In a potential flow field, if the stream function \( \psi = xy^2 \), then the velocity potential \( \phi \) is:

• A. \( \frac{x^2 - y^2}{2} \)
• B. \( \frac{x^2 + y^2}{2} \)
• C. \( y \left(x^2 + \frac{y^2}{3} \right) \)
• D. \( y \left(x^2 - \frac{y^2}{3} \right) \)

Hint:

In potential flow, the velocity potential \( \phi \) can be determined by integrating the stream function \( \psi \) with respect to the appropriate variables and using the boundary conditions.

Answer 1

The Correct Option is D

For potential flow, the stream function \( \psi \) and velocity potential \( \phi \) are related through the equations: \[ u = \frac{\partial \phi}{\partial x}, \quad v = \frac{\partial \phi}{\partial y} \] and the stream function \( \psi \) is related to the velocity components by: \[ u = \frac{\partial \psi}{\partial y}, \quad v = -\frac{\partial \psi}{\partial x} \] The stream function is given as \( \psi = xy^2 \).
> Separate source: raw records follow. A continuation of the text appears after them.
Relaxed structures: GeSi3C6

Hydrostatic pressure was applied to GeSi3C6. The atoms and the lattice relaxed at each pressure.

GeSi3C6 (R3m), at 2 GPa, relaxed in rev-vdW-DF2 (VASP):
{"group": "R3m", "cell": {"a": 2.804, "c": 44.074}, "sites": [["C", "3a", 0, 0, 0.2367], ["C", "3a", 0, 0, 0.4242], ["C", "3a", 0, 0, 0.4583], ["C", "3a", 0, 0, 0.5808], ["C", "3a", 0, 0, 0.804], ["C", "3a", 0, 0, 0.8379], ["Ge", "3a", 0, 0, 0.1915], ["Si", "3a", 0, 0, 0.0183], ["Si", "3a", 0, 0, 0.0723], ["Si", "3a", 0, 0, 0.626]]}

GeSi3C6 (R3m), at 4 GPa, relaxed in rev-vdW-DF2 (VASP):
{"group": "R3m", "cell": {"a": 2.796, "c": 43.501}, "sites": [["C", "3a", 0, 0, 0.2376], ["C", "3a", 0, 0, 0.4234], ["C", "3a", 0, 0, 0.4579], ["C", "3a", 0, 0, 0.5818], ["C", "3a", 0, 0, 0.8038], ["C", "3a", 0, 0, 0.838], ["Ge", "3a", 0, 0, 0.1919], ["Si", "3a", 0, 0, 0.0169], ["Si", "3a", 0, 0, 0.0714], ["Si", "3a", 0, 0, 0.6274]]}

GeSi3C6 (R3m), at 8 GPa, relaxed in rev-vdW-DF2 (VASP):
{"group": "R3m", "cell": {"a": 2.781, "c": 42.619}, "sites": [["C", "3a", 0, 0, 0.239], ["C", "3a", 0, 0, 0.4222], ["C", "3a", 0, 0, 0.4574], ["C", "3a", 0, 0, 0.5832], ["C", "3a", 0, 0, 0.8033], ["C", "3a", 0, 0, 0.8382], ["Ge", "3a", 0, 0, 0.1925], ["Si", "3a", 0, 0, 0.0148], ["Si", "3a", 0, 0, 0.0699], ["Si", "3a", 0, 0, 0.6295]]}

Now, differentiate \( \psi \) with respect to \( y \) and \( x \): \[ u = \frac{\partial \psi}{\partial y} = 2xy \] \[ v = -\frac{\partial \psi}{\partial x} = -y^2 \] Now, we integrate \( u = 2xy \) with respect to \( x \) to find \( \phi \): \[ \phi = \int 2xy \, dx = x^2y + f(y) \] Next, differentiate \( \phi = x^2y + f(y) \) with respect to \( y \) and equate it to \( v = -y^2 \): \[ \frac{\partial \phi}{\partial y} = x^2 - f'(y) = -y^2 \] Solving for \( f'(y) \), we get: \[ f'(y) = x^2 + y^2 \] Thus, the velocity potential \( \phi \) is: \[ \phi = y \left( x^2 - \frac{y^2}{3} \right) \] Thus, the correct answer is (D).